Experience 101
Clinton - Experienced on Pakistan?

 

Did Gerald Ford's gaffe cost him the 1976 election

During a critical debate with Jimmy Carter a month before the presidential election, President Gerald R. Ford declared in response to a question from the New York Times' Max Frankel, "There is no Soviet dominance of Eastern Europe." While the statement may have been prophetic, given the events of a decade later, it was absurd at the time.

The press pounced on this passage of the debate and wrote of little else for days afterward, so much so that a public initially convinced that Ford had won the debate soon turned overwhelmingly against him.

Jimmy Carter won the presidency.

Hillary Clinton made very similar gaffes when it was apparent she knew very little about Pakistan, called by some "the most dangerous place on earth" because it is a powerful, nuclear-armed nation in danger of falling to al Qaeda and Muslim extremists.

Clinton does not under Pakistani elections

Thomas Houlahan, the director of the Military Assessment Program at the Center for Security and Science, expands on a theme we discussed the other day:

Sen. Hillary Clinton was telling Wolf Blitzer that she didn’t think “the Pakistani government at this time under President Musharraf has any credibility at all.” She then said something that betrayed a serious lack of knowledge about Pakistan and called her own credibility on the subject into serious question. “If President Musharraf wishes to stand for election,” she told Blitzer, “then he should abide by the same rules that every other candidate will have to follow.” My immediate reaction was: “Did I hear that correctly?” As a Pakistan analyst, I know for a fact that Pervez Musharraf doesn’t wish to stand for election any time soon…

Sen. Clinton really didn’t know that the upcoming elections were for individual seats in Pakistan’s parliament. She actually believed that Bhutto, Nawaz and Musharraf would be facing off as individual candidates for leadership of the country in the upcoming elections. Sen. Clinton didn’t know that Nawaz Sharif isn’t allowed to run for office in Pakistan because of a felony conviction. She didn’t know that President Musharraf won’t be on the ballot because he’s already been elected. Sen. Clinton, a candidate for the leadership of the free world, apparently doesn’t know the first thing about the country referred to by some as “the most dangerous place on earth.

SOURCE: "OP-ED - Thomas Houlahan", Middle East Times, Dec. 31, 2007

 Could Clinton lead the nation in a crisis?

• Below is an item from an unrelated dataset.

DFT results

In experiments on TiN (Fm-3m), the shear modulus is 173 GPa (Brillouin scattering), the Young's modulus is 440 GPa, the C11 is 625 GPa (cubic) and the C12 is 165 GPa (cubic). With vdW-DF-cx, we obtain for titanium nitride (TiN) a density of states within about 0.2 eV of the Fermi energy of 0.407 states/eV per atom, an average band velocity magnitude at EF of 7.285 10⁵ m/s, a GH of 198.1 GPa, a Young's modulus E in the Hill approximation of 484.2 GPa, an elastic constant C11 of 629.1 GPa and an elastic constant C12 of 120.7 GPa.
With LDA, we obtain for WN in P-6m2 (on the lattice of TaN) a density of states within about 0.2 eV of the Fermi energy of 0.512 states/eV per atom and an average band velocity magnitude at EF of 6.944 10⁵ m/s.
Calculations on NiSi in P63/mmc (started as NiAs type) with PBEsol yield a density of states within about 0.2 eV of the Fermi energy of 0.419 states/eV per atom, an average band velocity magnitude at EF of 7.254 10⁵ m/s and an energy difference ΔE with respect to the P213 phase of 17.16 meV/atom.
Calculations on La₂ScTa in Pmm2 with LDA yield a density of states within about 0.2 eV of the Fermi energy of 1.288 states/eV per atom.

I concede her sturdy mind, deep sophistication, and seriousness of intent. I see her as a triangulator like her husband, not a radical but a maneuverer in the direction of a vague, half-forgotten but always remembered, leftism. It is also true that she has a command-and-control mentality, an urgent, insistent and grating sense of destiny, and she appears to believe that any act that benefits Clintons is a virtuous act, because Clintons are good and deserve to be benefited.

…My central problem is that the next American president will very likely face another big bad thing, a terrible day, or days, and in that time it will be crucial–crucial–that our nation be led by a man or woman who can be, at least for the moment and at least in general, trusted. Mrs. Clinton is the most dramatically polarizing, the most instinctively distrusted, political figure of my lifetime. Yes, I include Nixon. Would she be able to speak the nation through the trauma? I do not think so. And if I am right, that simple fact would do as much damage to America as the terrible thing itself.